Some seem to believe that we should negotiate with the terrorists and radicals, as if some ingenious argument will persuade them they have been wrong all along. We have heard this foolish delusion before. As Nazi tanks crossed into Poland in 1939, an American senator declared: "Lord, if I could only have talked to Hitler, all this might have been avoided." We have an obligation to call this what it is -- the false comfort of appeasement, which has been repeatedly discredited by history. (Applause.)
[Emphasis added.]
We all know that Barack Obama and his allies on the left have taken the President’s words rather personally, as if the President were calling Senator Obama an appeaser, even though the President did not mention Senator Obama. What is so funny is that there are plenty of elements within Israeli politics that are appeasement oriented.
Bruce Ramsey, the editor of the Seattle Times makes excuses for Obama this way (via Little Green Footballs, emphasis theirs):
Democrats are rebuking President Bush for saying in his speech to the Knesset, here, that to “negotiate with terrorists and radicals” is “appeasement.” The Democrats took it as a slap at Barack Obama. What bothers me is the continual reference to Hitler and his National Socialists, particularly the British and French accommodation at the Munich Conference of 1938.

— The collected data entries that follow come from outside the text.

Relaxed structures: HfZrTiN3

In HfZrTiN3, one Ti atom in 4 was replaced by V, Mn or W. All runs used one cell of 24 atoms, in which the atoms and the lattice relaxed.

V substituting for Ti in HfZrTiN3 (P3m1), 1 in 4, relaxed in PBE (VASP):
{"group": "P3m1", "cell": {"a": 6.336, "c": 7.666}, "sites": [["Hf", "1c", "2/3", "1/3", 0.9928], ["Hf", "3d", 0.1658, 0.3316, 0.9893], ["N", "1a", 0, 0, 0.1594], ["N", "1b", "1/3", "2/3", 0.826], ["N", "1c", "2/3", "1/3", 0.5158], ["N", "3d", 0.0001, 0.5, 0.1598], ["N", "3d", 0.1675, 0.335, 0.5163], ["N", "3d", 0.335, 0.1675, 0.8256], ["Ti", "3d", 0.5001, 0.0002, 0.6647], ["V", "1a", 0, 0, 0.6641], ["Zr", "1b", "1/3", "2/3", 0.3408], ["Zr", "3d", 0.3314, 0.1657, 0.3448]]}

Mn substituting for Ti in HfZrTiN3 (P3m1), 1 in 4, relaxed in PBE (VASP) (doubtful):
{"group": "P3m1", "cell": {"a": 6.331, "c": 7.661}, "sites": [["Hf", "1c", "2/3", "1/3", 0.9927], ["Hf", "3d", 0.1656, 0.3311, 0.9874], ["Mn", "1a", 0, 0, 0.6944], ["N", "1a", 0, 0, 0.158], ["N", "1b", "1/3", "2/3", 0.8255], ["N", "1c", "2/3", "1/3", 0.516], ["N", "3d", 0.1644, 0.3287, 0.5187], ["N", "3d", 0.3373, 0.1686, 0.8253], ["N", "3d", 0.501, 0.002, 0.1572], ["Ti", "3d", 0.0084, 0.5042, 0.6584], ["Zr", "1b", "1/3", "2/3", 0.3349], ["Zr", "3d", 0.3316, 0.1658, 0.3458]]}

W substituting for Ti in HfZrTiN3 (P3m1), 1 in 4, relaxed in PBE (VASP):
{"group": "P3m1", "cell": {"a": 6.35, "c": 7.69}, "sites": [["Hf", "1c", "2/3", "1/3", 0.9932], ["Hf", "3d", 0.1661, 0.3322, 0.9905], ["N", "1a", 0, 0, 0.1593], ["N", "1b", "1/3", "2/3", 0.8264], ["N", "1c", "2/3", "1/3", 0.5154], ["N", "3d", 0.0001, 0.5001, 0.1599], ["N", "3d", 0.1696, 0.3391, 0.5153], ["N", "3d", 0.3388, 0.1694, 0.8261], ["Ti", "3d", 0.5007, 0.0014, 0.6647], ["W", "1a", 0, 0, 0.6671], ["Zr", "1b", "1/3", "2/3", 0.3394], ["Zr", "3d", 0.3323, 0.1661, 0.3433]]}
Relaxed structures: Hf4Ni7Ge6

A uniaxial stress strained Hf4Ni7Ge6 along [001]. Positive strain is tensile. Indices refer to the conventional cell of the ordered crystal (Im-3m). The atoms and the rest of the lattice relaxed, so that the only stress is the imposed one.

Hf4Ni7Ge6 (Im-3m), relaxed in r2SCAN (VASP):
{"group": "Im-3m", "cell": {"a": 7.839}, "sites": [["Ge", "12e", 0, 0, 0.3158], ["Hf", "8c", 0.25, 0.25, 0.25], ["Ni", "2a", 0, 0, 0], ["Ni", "12d", 0, 0.25, 0.5]]}

Hf4Ni7Ge6 (Im-3m), relaxed in PBEsol (GPAW):
{"group": "Im-3m", "cell": {"a": 7.82}, "sites": [["Ge", "12e", 0, 0, 0.3149], ["Hf", "8c", 0.25, 0.25, 0.25], ["Ni", "2a", 0, 0, 0], ["Ni", "12d", 0, 0.25, 0.5]]}

Hf4Ni7Ge6 (Im-3m), -0.8% uniaxial strain along [001], relaxed in r2SCAN (VASP):
{"group": "I4/mmm", "cell": {"a": 7.861, "c": 7.776}, "sites": [["Ge", "4e", 0, 0, 0.3163], ["Ge", "8i", 0, 0.3155, 0], ["Hf", "8f", 0.25, 0.25, 0.25], ["Ni", "2a", 0, 0, 0], ["Ni", "4d", 0, 0.5, 0.25], ["Ni", "8j", 0, 0.2509, 0.5]]}

Hf4Ni7Ge6 (Im-3m), -0.8% uniaxial strain along [001], relaxed in PBEsol (GPAW):
{"group": "I4/mmm", "cell": {"a": 7.842, "c": 7.758}, "sites": [["Ge", "4e", 0, 0, 0.3153], ["Ge", "8i", 0, 0.3145, 0], ["Hf", "8f", 0.25, 0.25, 0.25], ["Ni", "2a", 0, 0, 0], ["Ni", "4d", 0, 0.5, 0.25], ["Ni", "8j", 0, 0.2509, 0.5]]}

Hf4Ni7Ge6 (Im-3m), +0.8% uniaxial strain along [001], relaxed in r2SCAN (VASP):
{"group": "I4/mmm", "cell": {"a": 7.818, "c": 7.902}, "sites": [["Ge", "4e", 0, 0, 0.3155], ["Ge", "8i", 0, 0.3161, 0], ["Hf", "8f", 0.25, 0.25, 0.25], ["Ni", "2a", 0, 0, 0], ["Ni", "4d", 0, 0.5, 0.25], ["Ni", "8j", 0, 0.2492, 0.5]]}

Hf4Ni7Ge6 (Im-3m), +0.8% uniaxial strain along [001], relaxed in PBEsol (GPAW):
{"group": "I4/mmm", "cell": {"a": 7.799, "c": 7.883}, "sites": [["Ge", "4e", 0, 0, 0.3145], ["Ge", "8i", 0, 0.3152, 0], ["Hf", "8f", 0.25, 0.25, 0.25], ["Ni", "2a", 0, 0, 0], ["Ni", "4d", 0, 0.5, 0.25], ["Ni", "8j", 0, 0.2492, 0.5]]}

Hf4Ni7Ge6 (Im-3m), +1.6% uniaxial strain along [001], relaxed in r2SCAN (VASP):
{"group": "I4/mmm", "cell": {"a": 7.797, "c": 7.964}, "sites": [["Ge", "4e", 0, 0, 0.3152], ["Ge", "8i", 0, 0.3164, 0], ["Hf", "8f", 0.25, 0.25, 0.25], ["Ni", "2a", 0, 0, 0], ["Ni", "4d", 0, 0.5, 0.25], ["Ni", "8j", 0, 0.2484, 0.5]]}

Hf4Ni7Ge6 (Im-3m), +1.6% uniaxial strain along [001], relaxed in PBEsol (GPAW):
{"group": "I4/mmm", "cell": {"a": 7.779, "c": 7.945}, "sites": [["Ge", "4e", 0, 0, 0.3142], ["Ge", "8i", 0, 0.3154, 0], ["Hf", "8f", 0.25, 0.25, 0.25], ["Ni", "2a", 0, 0, 0], ["Ni", "4d", 0, 0.5, 0.25], ["Ni", "8j", 0, 0.2485, 0.5]]}

Hf4Ni7Ge6 (Im-3m), +1.6% uniaxial strain along [001], other dimensions held, relaxed in r2SCAN (VASP):
{"group": "I4/mmm", "cell": {"a": 7.839, "c": 7.964}, "sites": [["Ge", "4e", 0, 0, 0.3157], ["Ge", "8i", 0, 0.3166, 0], ["Hf", "8f", 0.25, 0.25, 0.25], ["Ni", "2a", 0, 0, 0], ["Ni", "4d", 0, 0.5, 0.25], ["Ni", "8j", 0, 0.2488, 0.5]]}

Hf4Ni7Ge6 (Im-3m), +1.6% uniaxial strain along [001], other dimensions held, relaxed in PBEsol (GPAW):
{"group": "I4/mmm", "cell": {"a": 7.82, "c": 7.945}, "sites": [["Ge", "4e", 0, 0, 0.3147], ["Ge", "8i", 0, 0.3156, 0], ["Hf", "8f", 0.25, 0.25, 0.25], ["Ni", "2a", 0, 0, 0], ["Ni", "4d", 0, 0.5, 0.25], ["Ni", "8j", 0, 0.2488, 0.5]]}
Relaxed structures: In0.875Ga0.125As/In0.25Al0.75As0.6875Sb0.3125 on GaSb(001)

Each layer is strained to the substrate's lattice, and an alloy is one quasirandom cell.

A superlattice of the two layers (Al19As42Ga3In26Sb6), relaxed in r2SCAN:
96
Lattice="8.6394 0 0 0 8.6394 0 0 0 34.9811" pbc="T T T"
In 8.603 0 0.634
In 8.632 4.329 0.6
In 4.345 0.013 0.652
Ga 4.325 4.318 0.653
As 2.15 0.013 2.129
As 2.245 4.313 2.055
As 6.391 4.32 2.059
As 6.48 0.007 2.179
In 6.465 2.192 3.646
In 2.171 6.467 3.611
In 6.462 6.454 3.632
In 2.168 2.179 3.657
As 0 6.468 5.132
As 4.332 2.163 5.197
As 8.621 2.171 5.18
As 4.312 6.478 5.154
In 4.337 4.342 6.697
In 8.614 4.342 6.692
In 4.338 8.618 6.698
In 8.611 8.616 6.696
As 2.164 0 8.191
As 2.155 4.319 8.168
As 6.476 4.415 8.262
As 6.463 8.536 8.286
In 2.176 2.176 9.695
In 6.461 2.17 9.706
In 2.171 6.463 9.69
Ga 6.457 6.458 9.702
As 8.54 6.477 11.087
As 0.004 2.155 11.183
As 4.406 6.389 11.163
As 4.314 2.248 11.253
Ga 4.337 4.337 12.618
In 8.62 4.343 12.65
In 4.322 8.615 12.654
In 8.631 8.61 12.655
As 2.275 4.345 14.044
As 6.359 4.324 14.068
As 2.158 8.616 14.184
As 6.476 8.633 14.162
In 2.2 2.206 15.635
In 6.441 2.179 15.619
In 6.434 6.459 15.636
In 2.206 6.433 15.683
As 8.619 2.269 17.114
As 8.613 6.367 17.133
As 4.342 2.148 17.232
As 4.348 6.487 17.259
In 8.619 0.003 18.54
Al 4.424 4.309 18.512
Al 8.525 4.313 18.517
Al 4.342 0.005 18.569
As 2.264 0.004 19.942
Sb 2.165 4.312 19.924
As 6.376 -0.001 20.012
As 6.463 4.314 19.961
Al 2.202 2.048 21.34
Al 6.435 2.156 21.317
Al 6.436 6.478 21.318
Al 2.194 6.587 21.32
As 0.007 2.117 22.541
As 0.017 6.513 22.55
As 4.309 2.129 22.723
As 4.29 6.501 22.698
In 0.126 4.304 24.032
Al 4.214 4.324 23.993
In 0.019 0.004 24.129
Al 4.306 8.623 24.093
Sb 6.379 4.387 25.493
As 6.359 8.573 25.479
As 2.292 0.016 25.589
As 2.308 4.297 25.576
Al 2.236 6.475 26.887
Al 6.424 6.607 26.937
In 6.345 2.054 27.039
Al 2.323 2.157 26.98
Sb 0.008 6.448 28.375
Sb 0.099 2.2 28.461
Sb 4.322 6.521 28.542
As 4.222 2.119 28.616
Al 4.4 4.23 29.944
Al 8.528 4.34 29.985
Al 4.289 0.086 30.088
In 0.037 8.623 30.144
Sb 2.158 4.33 31.403
As 6.453 4.305 31.387
As 6.355 0.02 31.509
As 2.292 0.012 31.587
Al 6.448 2.188 32.795
Al 6.422 6.46 32.771
Al 2.184 2.118 32.895
Al 2.208 6.542 32.891
As 8.608 6.501 34.045
As 8.612 2.149 34.072
As 4.34 2.267 34.19
As 4.343 6.385 34.205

What Hitler was demanding was not unreasonable. He wanted the German-speaking areas of Europe under German authority. He had just annexed Austria, which was German-speaking, without bloodshed. There were two more small pieces of Germanic territory: the free city of Danzig and the Sudetenland, a border area of what is now the Czech Republic.
See also more comments from Ace of Spades.
Remember the joke that was told about the French a couple of years ago? It went like this – FRENCH TERROR ALERT! The French have raised their alert level from “Run” to “Hide.” The only two levels higher than these are “Surrender” and “Collaborate.” Well, it seems that today’s leftists have gone pretty much from “Surrender” to Collaborate.” Senate Majority Leader Harry Reid (D-NV) characterized our efforts in Iraq as “lost” pretty recently, and many foreign policy advisors in Sen. Obama’s Presidential campaign team are open sympathizers with the terrorist group Hamas. And let’s not get into the actions of the unhinged left, as enumerated by Concrete Bob.
Can’t any of them recognize our successes, or at least express a desire for us to win? I guess not, which may explain why the good young Senator, and his apologists, doth protest too much.